As my brilliant critique group reminded me yesterday, goals and obstacles are not enough. Yes, they can give our readers a purpose to follow and perhaps a feeling that they’re dodging bullets with us as they turn pages, but…there’s one more element for real tensions.
No, not this kind.
The why-does-it-matter kind. The what-will-happen-if-she-doesn’t-get-that-goal kind. The how-much-worse-will-things-get-if-she-fails kind.
I knew this. If I looked through my book, I’d probably find I talked about it some. And still, I managed to plot through my draft without thinking too much/enough about it. Because why? Oh, because there’s just so darned much to remember with this writing thing!
It’s never boring, that’s for sure. 🙂
Don’t worry. I am not stopping the forward movement on this draft to go through and add stakes (of either kind) to every scene in my plot. I am not stopping the forward movement to go back and revise the scenes my critique group returned to me yesterday. (It was actually a very happy critique session, anyway!)

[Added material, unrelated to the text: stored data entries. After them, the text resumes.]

Pb -9.631 -3.933 -14.305
Pb -5.841 -3.845 -13.864
O -5.858 -8.405 -12.765
O -13.691 -8.502 -12.623
O -9.737 -8.503 -12.62
O -11.731 -4.012 -12.599
O -7.816 -3.938 -12.631
O -3.886 -3.937 -12.617
O -9.774 -2.023 -12.611
O -5.854 -2.015 -12.631
O -1.938 -2.013 -12.612
Ti -11.71 -2.177 -12.401
Ti -7.864 -1.966 -12.378
Ti -3.841 -1.962 -12.375
Pb -7.801 -6.697 -12.16
Pb -3.91 -6.698 -12.157
Pb -11.716 -6.584 -12.175
O -5.858 -6.537 -10.664
O -15.611 -8.484 -10.564
O -7.818 -8.483 -10.564
O -13.644 -6.574 -10.638
O -9.785 -6.573 -10.636
O -11.713 -2.073 -10.568
O -7.826 -1.971 -10.554
O -5.859 -10.448 -10.459
O -11.714 -8.519 -10.538
O -3.882 -1.969 -10.549
Ba -9.786 -0.017 -10.478
Ba -1.925 -0.013 -10.476
Ti -13.65 -8.464 -10.3
Ti -9.78 -8.46 -10.301
Ti -5.859 -8.496 -10.291
Pb -5.855 -3.962 -10.346
Pb -13.699 -3.944 -10.198
Pb -9.715 -3.945 -10.194
O -11.709 -4.044 -8.644
O -7.587 -3.93 -8.619
O -4.126 -3.931 -8.614
O -9.774 -2.077 -8.553
O -13.686 -8.499 -8.471
O -9.745 -8.498 -8.472
O -5.859 -8.431 -8.479
O -1.935 -2.076 -8.549
O -5.857 -1.878 -8.444
O -11.712 -0.017 -8.418
Ti -11.709 -2.212 -8.291
Ti -7.882 -1.922 -8.336
Ti -3.828 -1.922 -8.337
Pb -7.786 -6.635 -8.041
Pb -3.927 -6.636 -8.039
Pb -11.716 -6.54 -8.036
Pb -5.855 -3.706 -7.031
O -13.634 -6.567 -6.473
O -9.799 -6.567 -6.481
O -5.858 -6.498 -6.543
O -11.711 -2.096 -6.477
O -7.846 -2.063 -6.501
O -3.87 -2.061 -6.502
O -11.715 -8.543 -6.443
O -15.612 -8.434 -6.374
O -7.816 -8.432 -6.375
O -5.858 -10.373 -6.281
Ti -13.632 -8.474 -6.263
Ti -9.796 -8.471 -6.265
Ba -5.857 -0.07 -6.21
Ba -9.781 -0.049 -6.199
Ba -1.933 -0.048 -6.2
Ti -5.858 -8.454 -6.117
Pb -13.665 -3.882 -5.932
Pb -9.766 -3.88 -5.928
O -11.712 -3.968 -4.366
Pb -5.861 -4.763 -4.346
O -8.082 -3.955 -4.276
O -3.644 -3.956 -4.298
O -5.86 -2.278 -4.264
O -9.796 -1.978 -4.302
O -1.92 -1.982 -4.304
O -7.775 -0.078 -4.236
O -3.94 -0.083 -4.236
Ti -11.714 -2.093 -4.009
Ti -7.829 -2.038 -4.039
Ti -3.884 -2.041 -4.04
O -11.716 -2.073 -2.188
O -7.833 -2.067 -2.208
O -3.885 -2.077 -2.209
Ba -9.794 -0.013 -2.081
Ba -5.855 -0.045 -2.117
Ba -1.924 -0.012 -2.084
O -7.824 -0.028 -0.112
O -3.891 -0.025 -0.112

I am, though, going to take a few minutes today and put a sticky note on each of those scenes about the stakes I want to add. I’m hoping that getting a bit closer to those will help me on the current scene, which is being–to put it mildly–a pain in the posterior. I am going to open up one more slot in my brain and, as I keep writing, take a little of that extra time to look at the stakes for each scene. To figure out why Caro’s immediate goal matters and what will go wrong, get worse, turn into a complete mess, when (rather than “if”) she doesn’t get that goal.
To up the tension.
And, once again, big thanks to my critique group for bringing out the Nerf baseball bat and giving me the perfect bonk on the head.